A lawsuit is started with the filing of a complaint. A complaint is the legal document that sets forth the facts and legal reasons why the suing party should recover the requested relief. Complaints must correctly identify the parties being sued. The party filing suit, otherwise known as the plaintiff, is legally responsible to accurately and properly name the correct defendants. Failure to properly name a defendant can later preclude post-judgment collection efforts. Failure to include all responsible parties in one suit can later preclude collecting from parties that were not initially named.

After deciding which parties to name, the plaintiff should decide which county the suit should be brought in. New Jersey Court Rules require a complaint to be filed in the county where the cause of action arose or the county in which any party to the action resides. Corporations are considered to reside in any county in which the corporation either does business or its registered office is located. A plaintiff can hire private investigators to perform a search to identify the address where a potential defendant resides; a good lawyer can often do this also. A plaintiff can also search the New Jersey Department of the Treasury website to determine where a corporation is registered or does business. It is critical to file the complaint in the proper county. Failing to file to file the complaint in the proper county can lead to a dismissal of the lawsuit.

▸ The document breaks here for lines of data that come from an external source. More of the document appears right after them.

Relaxed structures: MnPtPd2

In MnPtPd2, every Pd atom was replaced by Ni, Cu or Au. Each began in the structure of MnPtPd2, and the atoms and the lattice relaxed within its symmetry.

MnPtPd2 (P4/mmm), spin-polarized, relaxed in PBEsol (VASP):
{"group": "P4/mmm", "cell": {"a": 3.847, "c": 3.866}, "sites": [["Mn", "1a", 0, 0, 0], ["Pd", "2e", 0, 0.5, 0.5], ["Pt", "1c", 0.5, 0.5, 0]]}

MnPtPd2 (P4/mmm), spin-polarized, relaxed in LDA (our DFT code):
{"group": "P4/mmm", "cell": {"a": 3.805, "c": 3.837}, "sites": [["Mn", "1a", 0, 0, 0], ["Pd", "2e", 0, 0.5, 0.5], ["Pt", "1c", 0.5, 0.5, 0]]}

MnPtNi2 (P4/mmm), spin-polarized, relaxed in LDA (our DFT code):
{"group": "P4/mmm", "cell": {"a": 3.61, "c": 3.584}, "sites": [["Mn", "1a", 0, 0, 0], ["Ni", "2e", 0, 0.5, 0.5], ["Pt", "1c", 0.5, 0.5, 0]]}

MnPtCu2 (P4/mmm), spin-polarized, relaxed in LDA (our DFT code):
{"group": "P4/mmm", "cell": {"a": 3.695, "c": 3.649}, "sites": [["Cu", "2e", 0, 0.5, 0.5], ["Mn", "1a", 0, 0, 0], ["Pt", "1c", 0.5, 0.5, 0]]}

MnPtAu2 (P4/mmm), spin-polarized, not the ground state, relaxed in LDA (our DFT code):
{"group": "P4/mmm", "cell": {"a": 3.935, "c": 3.961}, "sites": [["Au", "2e", 0, 0.5, 0.5], ["Mn", "1a", 0, 0, 0], ["Pt", "1c", 0.5, 0.5, 0]]}

MnPtAu2 (P4/mmm), spin-polarized, not the ground state, relaxed in r2SCAN (our DFT code):
{"group": "P4/mmm", "cell": {"a": 4.011, "c": 4.04}, "sites": [["Au", "2e", 0, 0.5, 0.5], ["Mn", "1a", 0, 0, 0], ["Pt", "1c", 0.5, 0.5, 0]]}

MnPtNi2 (P4/mmm), held on the lattice of MnPtPd2, spin-polarized, relaxed in PBEsol (VASP) (doubtful):
{"group": "P4/mmm", "cell": {"a": 3.847, "c": 3.866}, "sites": [["Mn", "1a", 0, 0, 0], ["Ni", "2e", 0, 0.5, 0.5], ["Pt", "1c", 0.5, 0.5, 0]]}

MnPtNi2 (P4/mmm), held on the lattice of MnPtPd2, spin-polarized, relaxed in LDA (our DFT code) (doubtful):
{"group": "P4/mmm", "cell": {"a": 3.805, "c": 3.837}, "sites": [["Mn", "1a", 0, 0, 0], ["Ni", "2e", 0, 0.5, 0.5], ["Pt", "1c", 0.5, 0.5, 0]]}

MnPtNi2 (P4/mmm), held on the lattice of MnPtPd2, spin-polarized, relaxed in r2SCAN (our DFT code) (doubtful):
{"group": "P4/mmm", "cell": {"a": 3.905, "c": 3.902}, "sites": [["Mn", "1a", 0, 0, 0], ["Ni", "2e", 0, 0.5, 0.5], ["Pt", "1c", 0.5, 0.5, 0]]}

After picking the county in which suit will be filed, the moving party must decide which division of the court to file in. If a matter involves an amount in controversy of $15,000 or less than it may be brought in the Special Civil Division of the Superior Court. If the amount in controversy is greater than $15,000 then it must be brought in the Law Division because Special Civil Part monetary recovery is capped at $15,000, exclusive of court costs and attorneys fee (if allowed by law). There are advantages to filing suit in either the Law Division or the Special Civil Part.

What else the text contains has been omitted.